South Korea’s Computer Emergency Response Team (KR-CERT) issued an alert Wednesday for a new Flash Player zero-day vulnerability that’s being actively exploited in the wild by North Korean hackers to target Windows users in South Korea.
Simon Choi of South Korea-based cybersecurity firm Hauri first reported the campaign on Twitter, saying the North Korean hackers have been using the Flash zero-day against South Koreans since mid-November 2017.
Although Choi did not share any malware sample or details about the vulnerability, the researcher said the attacks using the new Flash zero-day is aimed at South Korean individuals who focus on researching North Korea.

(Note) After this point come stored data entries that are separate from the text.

Surrogate-model predictions for real and hypothetical materials.

Calculations on glassy 41Al<sub>2</sub>O<sub>3</sub>–40Ga<sub>2</sub>O<sub>3</sub>–19Y<sub>2</sub>O<sub>3</sub> (mol%) with ML-DFT (r2SCAN) (remark: a learned potential made the glass) yield an energy of formation per atom of -2.9 eV per atom.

Neural-network predictions for known or invented materials:

hexagonal Co(0001)/Au2O3(010) interface by ML-r2SCAN+rVV10 with HSE06 band edges (remark: this method failed a lab check) -> Schottky barrier to the conduction band 1.30 eV
IrP3(100)/CuInTe2(001) by ML-r2SCAN+rVV10 with HSE06 band edges -> valence band offset (IrP3 relative to CuInTe2) 0.64 eV
Ag [Fm-3m], dilute Co solute by ML-r²SCAN -> dissolution energy from the elemental solute 1.19 eV
GeNb2O7 [P21/c] by ML-r2SCAN+rVV10 -> effective mass (holes) 5.0 m_0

| Formula | Space group | System | Functional | Remark | Result |
|---|---|---|---|---|---|
| Ti<sub>2</sub>GeC(10-10) slab | P6<sub>3</sub>/mmc | - | ML-RPBE | - | adsorption energy of atomic hydrogen at the GGA-RPBE level 0.23 eV |
| Si<sub>0.59375</sub>Ge<sub>0.40625</sub>–Zn<sub>0.75</sub>Mg<sub>0.25</sub>S<sub>0.25</sub>Se<sub>0.75</sub> heterointerface grown on Zn<sub>0.125</sub>Cd<sub>0.875</sub>Se(001) | - | - | ML-HSE06 with spin–orbit coupling | this method failed a lab check | valence band offset ΔE<sub>v</sub> (positive if lower in Zn<sub>0.75</sub>Mg<sub>0.25</sub>S<sub>0.25</sub>Se<sub>0.75</sub>) 1.28 eV |
| HgCd<sub>2</sub>S<sub>3</sub> | Cmc2<sub>1</sub> | S self-interstitial (S<sub>i</sub>) | ML-HSE06 | further charges may be stable | (1+/0) charge transition level above the VBM 0.60 eV |
| ordered ZnI<sub>2.5</sub>Cl<sub>0.5</sub> | C2/c | - | ML-r2SCAN | - | hole effective mass m<sub>h</sub>* 2.05 m_0 |
| calcium metaphosphate | P-31m | temperature: 300 | ML-r2SCAN | - | average LTC at 300 K excluding isotope scattering, from r2SCAN Boltzmann transport calculations 19.9 W/m-K |
| LuIr<sub>2</sub>Si | I4<sub>1</sub>/amd | - | ML-r2SCAN | - | electron-phonon resistivity at 300 K 69 uOhm cm |
| La(111) on top of Hf-terminated orthorhombic perovskite-type SrHfO<sub>3</sub>(010) | - | - | ML-r2SCAN+rVV10 | this method failed a lab check | work of separation (WoS) 1.77 J m-2 |
| Ho2Ti2Ge5B4Pt9W8 | I4/mcm | (213) surface | ML-r2SCAN | - | surface energy 2.14 J m-2 |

Adobe also released an advisory on Wednesday, which said the zero-day is exploiting a critical ‘use-after-free’ vulnerability (CVE-2018-4878) in its Flash media software that leads to remote code execution.
The critical vulnerability affects Adobe Flash Player version 28.0.0.137 and earlier versions for:
- Desktop Runtime (Win/Mac/Linux)
- Google Chrome (Win/Mac/Linux/Chrome OS)
- Microsoft Edge and Internet Explorer 11 (Win 10 & 8.1)
Adobe said in its advisory that the company has planned to address this vulnerability in a “release planned for the week of February 5,” though KR-CERT advises users to disable or completely remove the buggy software.